Tech companies are not "widows and orphans" types of stocks because their monopolies are by definition based on technologies subject to rapid change. Most true monopolies (like utilities and some Class I railroads) are geographic monopolies and are thus able to extract true monopolistic rents because their customers can't just pick up and move if they don't like rate increases. Technology companies can't extract the same kinds of rents because there's always the threat of other upstart technologies just around every corner. Monopolistic rents contribute to stable dividends more than anything else in a business model. Just ask Warren Buffett.
Apple could have used its massive cash pile to embark on a truly monopolistic development. It could have leveraged both its brand reputation for user friendliness and its knack for building robust platforms into a user interface for in-home smart-grid technology. One growing roadblock to smart-grid adoption is the concern that Big Brother, whoever he is, could sweep up data on household electricity use into something nefarious. The retail consumer's interaction with this "last inch" interface will determine its ultimate penetration. An Apple interface on in-home smart grid meters could do wonders for enabling local energy conservation and for alleviating common fears about scary new technology. It could also tie Apple permanently to to the monopolistic models of energy utilities, securing its dividend forever.
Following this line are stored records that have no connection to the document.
Simulation summary

1. Ge2SbAuTe5 (P3m1): GGA-PBEsol (remark: doubtful: it includes the strain energy of another functional's geometry) formation energy from the elements -0.04 eV/atom
2. Hg3Cd3Se2Te4 (P1), aluminum on the mercury site (AlHg) (site 1 of 3), 1 in every 6 substituted: WC (remark: doubtful: it includes the strain energy of another functional's geometry) substitution energy -0.04 eV
3. (100)-oriented NbTaN surface (P4/nmm), 6.3 Å thick: GGA-PBE mean nearest-neighbor separation 2.116 angstrom, film thickness measured between the outermost atomic centers 4.886 angstrom, min. internuclear distance 2.033 angstrom
4. In2MoO6 (P42/mnm), (001) surface, 19.3 Å film: r²SCAN calculated min. direct gap 1.532 eV
5. TiSiC2 (R3m): GGA-PBEsol orientationally averaged effective hole mass (harmonic average) 1.386 m_e, G_Hill 63.83 GPa, Young's modulus (Voigt–Reuss–Hill average) 172.2 GPa, elastic stiffness constant C11 348.9 GPa, elastic stiffness constant C12 114.5 GPa
6. (001)-oriented rutile molybdenum dioxide surface, 7.9 Å thick: GGA-PBEsol average DOS within approximately ±0.2 eV of the Fermi level 0.545 states/eV per atom
7. GaIn3N4 (P3m1), neutral indium vacancy defect (VIn) (site 1 of 3), supercell of 32 atoms: LAK total magnetization of the cell 3 Bohr magnetons, maximum atom-resolved spin moment 0.564 Bohr magnetons
8. TiSnSe4 (P-3m1), Bi substituting for Se (next to 3 Sn), 25% Bi: DFT-LDA average DOS within approximately ±0.4 eV of the Fermi level 0.463 states/eV per atom
9. Al3InZn2O8 (Cm), copper on the zinc site (CuZn) (site 2 of 2), 1 in every 4 substituted: GGA-PBE a-axis lattice constant 17.29 angstrom, lattice constant b 3.170 angstrom, lattice parameter c 5.532 angstrom, average distance from the impurity site to the 4 nearest atoms 1.984 angstrom, volumetric strain based on volume per atom -0.138 %
10. (001)-oriented rock salt tin(II) telluride surface (Fm-3m), 9.4 Å thick: GGA-PBEsol IP 4.12 eV
11. (001)-oriented silicon surface, film thickness: 5.5 Å, termination: H: HSEsol EA 3.18 eV
12. Zr2HfGeO8 (Pm): GGA-PBEsol a-axis lattice constant 6.319 angstrom, lattice constant b 3.925 angstrom, lattice parameter c 9.367 angstrom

First-principles data

Compound & Symmetry & Case & Theory & Result \\
\hline
Pb4CdTe3Se2 & C2/m & - & mBJ & average electron effective mass 0.21 m_0 \\
Cd5 S3 Te2 & R3m & - & PET-OMAD-S (machine-learned potential) & lowest zone-centre optic mode frequency (negative when imaginary) 21.76 cm^-1; lattice thermal conductivity (κ$_{xx}$ + κ$_{yy}$ + κ$_{zz}$)/3 at 300 K 2.493 W m⁻¹ K⁻¹; κ$_L$ (⊥ c, 300 K) 2.777 W m⁻¹ K⁻¹; mean κ$_{lat}$ of the monoisotopic crystal at T = 300 K 2.533 W m⁻¹ K⁻¹ \\
Ga7P2As4Sb & R3m & - & DFT (PBEsol) & ΔH$_f$ -0.28 eV atom⁻¹ \\
Ag4 B1 C1 & P4/mmm & - & HSE06 hybrid DFT & V/N 14.7 Å3/atom \\
Be1 Mg3 S2 Se1 Te1 & Cm & - & r2SCAN meta-GGA & V/N 23.7 Å3/atom \\
S2 Se2 Sn1 V1 & P$\bar{3}$m1 & - & HSE06+D3(BJ) & VRH shear modulus G 20.99 GPa; Young's modulus (Voigt–Reuss–Hill average) 55.18 GPa; C$_{11}$ 119.2 GPa; C$_{12}$ 68.79 GPa; C$_{13}$ 24.69 GPa; C$_{33}$ 46.27 GPa \\
rhombohedral graphite (C) & R-3m & -1.2% biaxial strain in the (0001) plane & DFT-LDA & total energy per atom referenced to zero strain 10.54 meV atom⁻¹; mean in-plane stress σ$_∥$ (positive = tensile) -16.70 GPa \\
As1 Mg2 P1 Sr1 & P3m1 & - & HSE06 hybrid DFT & calculated direct gap E$_g$,dir 2.643 eV; direction-averaged hole mass m$_h$ (harmonic mean) 0.313 m_0; VRH shear modulus G 41.36 GPa; Young's modulus (Voigt–Reuss–Hill average) 99.22 GPa; C$_{11}$ 110.9 GPa; C$_{12}$ 32.61 GPa \\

It's unfortunate that Apple is counting on many years of growth from a mobile computing market that is rapidly maturing. It is about to bet its dividend policy on a curious business model. Users trade in old iPads for new ones one-for-one; net income growth thus comes solely from higher prices in a fixed market while competitors introduce progressively lower-priced substitutes. This is a recipe for a dividend policy that will eventually collide head-on with a mature market where easy substitutes are available from low-cost producers. GM and Chrysler learned that lesson to their detriment. My suggestion for "Apple smart meters" above is the kind of out-of-the-box thinking Steve Jobs would have eventually used if he had lived longer. Maybe I'm channeling his spirit. Call it the iGrid or iMeter and it's a winner!
Full disclosure: No position in AAPL at this time.